Treasury projects single digit inflation by early next year

Judith Phiri

Zimpapers Business Hub

ZIMBABWE’s annual local currency inflation is projected to hit single-digit figures by the first quarter of next year, a milestone not achieved since 1997, Finance, Economic Development and Investment Promotion Minister Professor Mthuli Ncube has said.

Presenting the 2026 National Budget in Parliament yesterday, Prof Ncube expressed strong confidence in the economic outlook.

He said inflation is anticipated to fall to around 10 percent before the end of the current year, setting the stage for the crucial drop into single digits in early 2026.

“And if this happens, Mr Speaker Sir, that would be the first time that we will have achieved that kind of single-digit domestic inflation since 1997,” said Prof Ncube.

He said the trend reflects anchored inflation expectations, currency and exchange rate stability, as well as strengthened monetary fiscal policy co-ordination.

Zimbabwe’s annual inflation has been highly volatile, with a significant recent drop to 19 percent in November 2025 from 82,7 percent in September, the lowest since December 2023.

“Sustained deceleration in ZiG inflation in 2025 implies broad price and exchange rate stability, laying a strong foundation for single-digit inflation and macroeconomic stability in 2026 and beyond,” Prof Ncube said.

“Inflation developments in 2025 reflect the cumulative positive impact of prudent fiscal policy, sustained tight monetary policy and proactive money supply management. Monthly ZiG inflation remained relatively stable, averaging 0,4 percent during the period February to October 2025.”

Prof Ncube said the inflation stability underscores the effectiveness of policies aimed at anchoring inflation and exchange rate depreciation in the economy.

“Improved domestic food supply further dampened inflationary pressures. The sustained implementation of a tight monetary policy stance since September 2024 has firmly anchored price and exchange rate stability,” he added.

“This stability was further reinforced during the Mid-Term Monetary Policy Review through the deployment of NNCDs as part of enhanced liquidity management.”

Further, the Minister said the economy benefitted from significant foreign currency inflows from exports, particularly tobacco, gold and platinum.

He said the 2024-25 favourable agricultural season contributed to price and exchange rate stability through increased domestic food supply.

Economic analyst, Mr Reginald Shoko, said it is possible to achieve single-digit inflation levels by aligning fiscal and monetary policies to support agriculture and currency stability, which creates a powerful anti-inflationary effect.

“This also fosters broader economic confidence and predictable planning for businesses and consumers. A bountiful agricultural harvest boosts food supply and directly reduces key consumer price index components.

“Simultaneously, a stable exchange rate prevents imported inflation by making foreign goods, fuel and inputs cheaper. This dual mechanism increases domestic supply while containing cost-push pressures.

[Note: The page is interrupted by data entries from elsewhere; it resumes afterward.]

{"compound": "BiY3Pb4O14", "space_group": "R-3m", "method": "r²SCAN", "energy above hull [meV/atom]": 4, "cohesive energy [eV/atom]": 5.00, "density [g/cm³]": 8.24, "formation energy with spin-orbit coupling [eV/atom]": -1.950}
{"compound": "AlGaNi2Ti2Li2", "space_group": "P-4m2", "method": "r²SCAN", "field gradient Vzz (Al) [×10²¹ V/m²]": -0.105, "field gradient's asymmetry (Al)": 0.00, "quadrupole coupling size (Al) [MHz]": 0.371, "highest NQR line (Al) [MHz]": 0.111}
{"compound": "In3Hf2Mg3", "space_group": "Pmmm", "method": "r²SCAN", "remark": "metallic, and in good metals electrons carry most of the heat", "bulk over shear modulus": 1.48, "longitudinal sound speed [km/s]": 4.41, "transverse sound speed [km/s]": 2.63, "mean sound speed [km/s]": 2.91, "Debye temperature [K]": 314, "minimum lattice thermal conductivity [W/(m K)]": 0.71}
{"compound": "RuMn2Cr", "space_group": "Fm-3m", "method": "r²SCAN", "reflectance (450 nm) [%]": 51, "reflectance (550 nm) [%]": 45, "reflectance (633 nm) [%]": 50, "reflectance (650 nm) [%]": 52}
{"compound": "Pu3NaCs2O12", "space_group": "R-3m", "method": "HSE06", "calculated band gap [eV]": 2.4}
{"compound": "Ti5Si3O", "space_group": "P63/mcm", "method": "r²SCAN", "remark": "metallic, and in good metals electrons carry most of the heat", "electronic thermal conductivity by Wiedemann Franz at 300 K [W/(m K)]": 15, "bulk over shear modulus": 1.38, "longitudinal sound speed [km/s]": 8.58, "transverse sound speed [km/s]": 5.21, "mean sound speed [km/s]": 5.75, "Debye temperature [K]": 719, "minimum lattice thermal conductivity [W/(m K)]": 1.9}
{"compound": "Al2Ru3Mn", "space_group": "Cmmm", "method": "r²SCAN", "states at the Fermi level per eV per atom of its element (Mn 3d)": 0.30, "states at the Fermi level per eV per atom of its element (Ru 4d)": 0.73, "states at the Fermi level per eV per atom of its element (Al 3p)": 0.14}
{"compound": "CuKRb2F6", "space_group": "Fm-3m", "method": "r²SCAN", "electron density of states mass [m_e]": 31, "effective density of conduction states at 300 K [per cm³]": 4.3e+21, "distance to the next conduction band of its spin [eV]": 0.00, "hole density of states mass [m_e]": 38, "effective density of valence states at 300 K [per cm³]": 5.9e+21, "distance to the next valence band of its spin [eV]": 0.00}
{"compound": "gamma-GeTe", "method": "r²SCAN+rVV10", "mean Bader basin volume (Ge) [Å³]": 20.5, "mean Bader basin volume (Te) [Å³]": 32.9}
{"compound": "MgCuBi2Ba2F14", "space_group": "C2/c", "method": "r²SCAN+U", "volume [Å³ per atom]": 15}
{"compound": "Y4BBr6", "space_group": "Pbam", "method": "r²SCAN+rVV10", "energy of formation [eV per atom]": -1.8}
{"compound": "AuPd3Fe", "space_group": "C2/c", "method": "r²SCAN", "electrons per atom (filled shells, Fe 3d)": 6.4, "band centre from the Fermi level (filled shells, Fe 3d) [eV]": -3.85, "electrons per atom (filled shells, Pd 4d)": 9.4, "band centre from the Fermi level (filled shells, Pd 4d) [eV]": -2.70, "electrons per atom (filled shells, Au 5d)": 9.7, "band centre from the Fermi level (filled shells, Au 5d) [eV]": -4.59}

First-principles data

compound & symmetry & case & functional & cell volume per atom [Å3/atom] \\
\hline
TaMo3N4 & P-3m1 & - & HSE12s & 10 \\
ZnCd2Hg3Te6 & P3m1 & - & r²SCAN & 34 \\
Ga3AlNSbAs2 & Pm & - & r²SCAN+D4 & 20 \\
LiAcPb2Se4 & I4/mmm & - & SevenNet-l3i5 (machine-learned potential) & 29 \\
GaSb3Se4Te2 & R3m & - & r²SCAN+rVV10 & 27 \\
Hf5Pt3 & P-4m2 & - & GGA-PBEsol & 18 \\
Hf3O & R-3c & - & GGA-PBEsol & 17 \\
RbLiCd3O4 & Cm & +0.5% uniaxial strain along [010] & r²SCAN & 16 \\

DFT results

Task: estimate the r²SCAN result for PtNi$_{2}$CuAl$_{6}$ (space group P3m1, no. 156).
Answer: formation enthalpy -0.66 eV/atom

Q: What does SCAN give for PtPdGeSi (space group Pmn2$_{1}$, no. 31)?
A: The calculated band gap is 0.00 eV.

Task: estimate the GGA-PBE result for a P-for-S substitution (PS) (site 4 of 4) in CdZn$_{2}$S$_{2}$Se (space group Cm, no. 8) (8.33% P) (remark: doubtful: the moment doesn't fit the electron count, so bands are partly filled on this k-mesh).
Answer: total spin magnetic moment of the cell 0.600 μ_B and maximum spin magnetic moment on a single atom 0.113 μ_B

Task: estimate the PET-OMat-S (machine-learned potential) result for MoO3 (space group P4/nmm).
Answer: largest normal-mode wavenumber at the simulation cell's Brillouin-zone center 934.7 1/cm

Q: What does GGA-PBE give for a 2D sheet of WReSe$_{4}$ (space group P-1, no. 2) (1 layer)?
A: The work function is 4.74 eV.

Q: What does GGA-PBEsol give for RuIrZnSn (space group P4mm)?
A: The average volume per atom is 14.9 Å³ per atom.

Task: estimate the r²SCAN result for lonsdaleite germanium (remark: doubtful: so small a gap may close between the k-points).
Answer: calculated band gap 0.07 eV

Task: estimate the HSE06+D3(BJ) result for Cd$_{2}$PCl(11-20) (space group R3m, no. 160) (10.8 Å film).
Answer: calculated band gap 1.65 eV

The result is a controlled price level, moving inflation into single digits,” he said.

Zimbabwe National Chamber of Commerce (ZNCC) Matabeleland Chapter past vice president and businessman, Mr Louis Herbst, said Prof Ncube’s projection that inflation will decline to single-digit levels in 2026, with an annual average estimate of 12.1 per cent, reflects a balanced position.

“It recognises the aspiration towards single digits, while grounding the expectation in a more realistic mid-teen environment. In that sense, the projection is internally consistent with what we are already observing,” he said.

“Anchored inflation expectations, greater currency stability under the ZiG, and improved coordination between fiscal and monetary authorities…those factors do support a sustained downward trend.”

Mr Herbst, however, said the credibility of the projection hinges on whether the current discipline can be maintained, tight money supply management, a stable exchange rate and continued avoidance of quasi-fiscal pressures.

He said these are all attainable if policy consistency holds and there is a need to remain mindful of the regional and global context.

“The ripple effects of international trade tensions and tariffs, along with South Africa’s deteriorating relationship with the United States, introduce external risks that Zimbabwe cannot fully insulate itself from.

“Any knock-on effects on trade flows, investment sentiment, or regional currency dynamics could influence domestic inflation, even if internal policies remain sound,” Mr Herbst said.

“So, taking everything into account, the projection of a 12,1 percent average rate with a possible drift towards single digits is broadly realistic, provided that both domestic discipline and external stability co-operate. It is an honest midpoint between aspiration and practicality and, based on current trends, it is not an unreasonable forecast.”